Play was interrupted by thunderstorms for nearly five hours, then called off at 8:37 p.m. as darkness fell. In all, 71 players will complete their second round Saturday morning, including Tiger Woods’ niece, Cheyenne, who was battling to make the cut.
Morgan Pressel was in second place at 8 under through 13 holes. That was one better than Kristy McPherson on the same hole, Michelle Wie through 10 holes and Stacy Lewis through 14 holes. First-round leader Sandra Gal of Germany, blaming fatigue for a string of wayward tee shots on the back nine, shot a 1-over 73 to drop to 7 under.
Last year, Shin became the first non-LPGA member to win three events. She reeled in the Women’s British Open last August, then followed with late-season wins in the Mizuno Classic and ADT Championship. In March, she captured the HSBC Women’s Champions in Singapore for her first victory as a tour member.
Her steadfast accuracy off the tee box and the fairways got her within 3 feet for early birdies on Nos. 3 and 4. Her only bogey came when she caught a greenside bunker at No. 10. As Gal faltered, she took the lead with an 8-foot birdie putt on No. 14 and widened the gap atop the leaderboard when she birdied from 6 feet at the par-5 17th.
On Tuesday afternoon, Shin spent nearly five hours practicing her putting at Locust Hill, a traditional, tree-lined course with compact, undulating greens. “So it was easy play with my putter,” she said with a shy smile.
Gal, 24, who grew up near Cologne, was a two-time all-American in her three seasons at the University of Florida and the top-ranked European amateur in 2007. In her second year on tour, her best finish was a tie for fifth at last month’s LPGA Corning Classic.
“I’m in the hunt for the weekend, so I can’t complain,” she said. “I just accept it as it is and move forward.”
From the 12th hole onward, “I started hitting a few drives crooked, maybe it was tiredness,” she said. After knocking in a 15-foot birdie putt on No. 11, she got caught in heavy rough for bogeys on Nos. 12 and 14 and double-bogeyed No. 16, when she fluffed a chip, landed in a bunker and then missed a 7-foot putt.
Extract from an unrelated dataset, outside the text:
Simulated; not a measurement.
{"formula": "NaMnCl3", "space_group": "R-3", "property": "dielectric response", "method": {"name": "r²SCAN+U (U = 1.7 eV on Mn) finite displacements for the vibrations and the Born charges, by forces and Berry phases, and HSE06 perturbation theory for the electronic permittivity, at 0 K, in its magnetic order", "program": "dft", "known_error": "In our tests of this method on magnetic insulators in which HSE06 gave a value, most of them with a U, the electronic permittivity was typically 5% from the measured one (12 crystals, whose mean errors reached 10%), and the static one typically 7% (15, many measured at room temperature, whose mean errors reached 21%)."}, "notes": ["Perturbation theory here doesn't take r²SCAN with spin, so the electronic permittivity is HSE06's, on the same structure.", "The indices and the reflectance, at normal incidence, hold well below the gap and above the vibrations, and the polarisability is by Clausius and Mossotti's relation. A single permittivity is a mean over directions, and the single index and the reflectance follow from the mean electronic permittivity. The principal indices are listed lowest first, and the birefringence is their spread.", "Tensors have x along a and y in the plane of a and b, and a Born tensor is that of the atom at its site's listed position, with a row for each direction of the field.", "The listed frequencies are harmonic, at Γ and transverse, with each degenerate set given once. Stability away from Γ wasn't calculated.", "The remaining notes are on the crystal's structure and ground state.", "In our tests on five chlorides and bromides, the gap in r²SCAN with a U was up to 1.5 eV too narrow.", "r²SCAN+U can choose the wrong magnetic order, or give one to a crystal that really has none."], "caution": "The crystal's structure or ground state is in some doubt; see the notes after the results.", "values": {"static_permittivity": 6.73, "electronic_permittivity": 2.79, "ionic_permittivity": 3.93, "refractive_index": 1.67, "principal_refractive_indices": [1.646, 1.684, 1.684], "birefringence": 0.038, "reflectance_below_the_gap": 0.063, "electronic_polarisability_Å3_per_formula_unit": 10.5, "static_permittivity_tensor": [[6.85, 0, 0], [0, 6.85, 0], [0, 0, 6.48]], "electronic_permittivity_tensor": [[2.84, 0, 0], [0, 2.84, 0], [0, 0, 2.71]], "born_charges_e": [{"site": "Na", "mean": 1.17, "tensor": [[1.11, 0.04, 0], [-0.04, 1.11, 0], [0, 0, 1.31]]}, {"site": "Mn", "mean": 2.24, "tensor": [[2.42, -0.02, 0], [0.02, 2.42, 0], [0, 0, 1.88]]}, {"site": "Cl", "mean": -1.14, "tensor": [[-1.31, -0.24, 0.2], [-0.23, -1.04, -0.17], [0.22, -0.19, -1.06]]}], "infrared_active_frequencies_cm-1": [106, 114, 136, 176, 186, 196, 224, 233], "permittivity_that_each_adds": [0.52, 0.66, 0.19, 0.49, 0.56, 1.26, 0.15, 0.1], "other_optical_frequencies_cm-1": [88, 91, 109, 124, 144, 158, 185, 212, 240, 242], "highest_polar_longitudinal_frequency_cm-1": 279}, "structure": {"cell": {"a": 6.601, "c": 18.607}, "sites": [["Na", "6c", 0, 0, 0.1471], ["Mn", "6c", 0, 0, 0.3405], ["Cl", "18f", 0.0111, 0.3707, 0.9222]], "relaxed_in": "r²SCAN+U (U = 1.7 eV on Mn)", "starting_structure": "a measured one from the Crystallography Open Database"}, "ground_state": {"method": "r²SCAN+U", "program": "dft", "energy_above_hull_meV_per_atom": 5, "magnetic_order": "antiferromagnetic", "kind_of_order_is_decided_in_this_method": false}, "notes_on_the_results": {"notes": ["Of the 3.93 that the ions add to the mean permittivity, 1.26 comes from the vibration at 196 cm⁻¹ (kinetic energy 61% Cl, 28% Mn and 11% Na), 0.66 from that at 114 cm⁻¹ (70% Cl and 23% Mn) and 0.56 from that at 186 cm⁻¹ (73% Cl and 20% Na). The lowest vibration that adds 0.1 or more is at 106 cm⁻¹ (79% Cl and 16% Na), and adds 0.52. The polar vibrations' mean frequency, weighted by what each adds and taken over inverse squares, is 149 cm⁻¹.", "The lowest optical vibration's kinetic energy is 43% Cl, 40% Mn and 18% Na, and the highest one's 80% Cl and 16% Mn.", "The structure's symmetry forbids piezoelectricity.", "For comparison, the crystal was relaxed again and calculated wholly in PBEsol, with a U of 3.9 eV on Mn. Its volume there is 0.7% smaller. Its gap on the k-mesh is then 4.21 eV. That gives a mean electronic permittivity of 3.01 and a static one of 7.15, with the lowest vibration at 81 cm⁻¹. That relaxation, and any run in PBEsol with phonons or Berry phases, count in this record's times, but not in its values.", "The remaining notes are on the crystal's structure and ground state.", "The magnetic order is undecided, since the lowest states are too close to rank with confidence."]}, "run_times": {"this_property": ["r²SCAN+U finite-difference Γ-point phonons with their ground state (20 atoms, 25 k-points, spin-polarised): 2.1 min on 16 vCPUs (AMD EPYC).", "r²SCAN+U single point with Berry-phase polarisation, 11 runs (20 atoms, 4×4×4 k-mesh, spin-polarised): 10 to 38 s each on 16 vCPUs, summing to 4.9 min.", "HSE06 single point (20 atoms, 16 k-points, spin-polarised): 29 s on 16 vCPUs (AMD EPYC).", "HSE06 DFPT permittivity and Born charges with their ground state (20 atoms, 16 k-points, further k-points of its own for the field's response, spin-polarised): 3.1 min on 32 vCPUs (Intel Xeon).", "PBEsol+U single point, 2 runs (20 atoms, spin-polarised): 8 s (25 k-points) and 27 s (98 k-points) on 4 vCPUs.", "PBEsol+U relaxation (20 atoms, 25 k-points, spin-polarised, 5 steps): 16 s on 4 vCPUs (Intel Xeon 6975P-C).", "PBEsol+U single point with band energies, 3 runs (20 atoms, 98 k-points, spin-polarised): from 22 s (bands at 15 k-points) to 67 s (bands at 51 k-points) on 4 vCPUs (Intel Xeon), summing to 2.3 min.", "PBEsol+U DFPT Γ-point phonons, permittivity and Born charges with their ground state (20 atoms, 25 k-points, further k-points of its own for the field's response, spin-polarised): 50 s on 16 vCPUs (AMD EPYC).", "Together these used 4.1 vCPU-hours."]}}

Woods, making her first start on the professional tour by way of a sponsor exemption, was at 1 over through 10 holes. If that score holds up, it might just be enough to get the 18-year-old into weekend play.
Defending champion Eun-Hee Ji was in much more difficult straits: 6 over through 13 holes.
The $2 million tournament drew 18 of the season’s top 20 money winners, including No. 1 Cristie Kerr, who was at 1 under through 12 holes. Absent is Lorena Ochoa, the world’s top-ranked player, and Suzann Pettersen, the runner-up here last June.